It’s an issue, problem or change in company policy or practice that affects, or has the potential to affect, a number of customers. It may be caused by, but isn’t limited to, one or more of the following:
- a system change
- an alteration in performance levels (e.g. quality of supply, access to call centre)
- a policy or procedure change
- a lack of policy or procedure
- a lack of clear regulatory guidelines
- regulatory non-compliance
- the conduct of an energy or water provider’s employee, agent, servant, officer or contractor
- the action of a stakeholder (e.g. legislative or regulatory change leading to misunderstanding or misapplication of the change).

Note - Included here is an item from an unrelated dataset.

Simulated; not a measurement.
{"formula": "Mn3Co4As", "space_group": "I4/mmm", "property": "magnetic moments under pressure", "method": {"name": "r²SCAN, from cells of slightly less and more volume with the shape and atoms relaxed, at 0 K", "program": "dft", "known_error": "In our tests of r²SCAN on three strongly magnetic metals, the net moment's fall with pressure was within 12% of the measured one in two of them, but three times too small in YFe₂, and in 29 crystals whose d ln m/d ln V was 1 or more, another meta-GGA found no magnetic order in half, and typically differed by a factor of two in the rest."}, "notes": ["r²SCAN can give V, Cr or Mn moments that are too large, or that the real metal lacks, and may then make it far too soft. In one test, on ten metals in which a third or more of the atoms were of those elements and had at least 1 μB, three bulk moduli were 24 to 43% below the measured ones, and the rest within 18%.", "The remaining notes are on the crystal's structure and ground state.", "r²SCAN puts the magnetic metals Cr, Fe and Co too low in energy beside many of their compounds, so one that has been made can seem unstable, most of all where that element is among its competing phases.", "r²SCAN can give a metal moments that are too large, or that the real one lacks, and can choose the wrong order.", "r²SCAN's large moments on Mn made several metals' volumes over 5% too large in our tests."], "values": {"log_moment_slope_with_log_volume": 0.22, "hydrostatic_bulk_modulus_GPa": 204}, "structure": {"cell": {"a": 4.03, "c": 11.442}, "sites": [["Mn", "2a", 0, 0, 0], ["Mn", "4e", 0, 0, 0.2509], ["Co", "8g", 0, 0.5, 0.1235], ["As", "2b", 0, 0, 0.5]], "relaxed_in": "r²SCAN", "starting_structure": "a guess, made by putting other elements into another crystal's structure, and relaxing or resizing it with learned potentials"}, "ground_state": {"method": "r²SCAN", "program": "dft", "energy_above_hull_meV_per_atom": 33, "magnetic_order": "ferromagnetic"}, "notes_on_the_results": {"notes": ["With 2% less and more volume (steps of 0.02 in ln V), and the shape and atoms relaxed, in the same magnetic order, the pressure changes by +4.28 and −3.87 GPa, which is a bulk modulus of 204 GPa. Each 1% of volume changes a by 0.32% and c by 0.35%.", "The integral of the spin density's size, which is 1.94 μB per atom, changes by −0.43% when squeezed and by +0.46% when stretched, so d ln m/d ln V is 0.22. The net moment changes by −0.001 and +0.004 μB per formula unit."]}, "run_times": {"this_property": ["r²SCAN relaxation in a fixed cell, 5 runs (8 atoms, 864 k-points, spin-polarised): from 7 s (1 step) to 15 s (3 steps) on 16 vCPUs (AMD EPYC), summing to 63 s."]}}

Under the EWOV Charter, we have a responsibility to identify potential systemic issues and, as appropriate, report these to relevant companies and regulators.
We identify systemic issues through the cases we receive and the complaints we investigate. A systemic issue may also be identified by the company itself and notified to us. Some affected customers contact us and some don’t.
By being proactive about reporting potentially systemic issues, we can work with companies and regulators to bring about redress for everyone affected (not just those who complain), reduce possible wider impact and minimise complaints.
Our systemic issues responsibilities differ slightly between energy and water.
In energy, we identify potential systemic issues and report them to the Essential Services Commission (ESC) for investigation and action. They are then discussed with the ESC at our monthly meetings. We now also report them to the Australian Energy Regulator.
In water, we identify, investigate and seek redress for affected customers—with a report to the Department of Environment, Land, Water and Planning (DELWP) on the outcome and whether the company has co-operated with us to resolve the issue appropriately.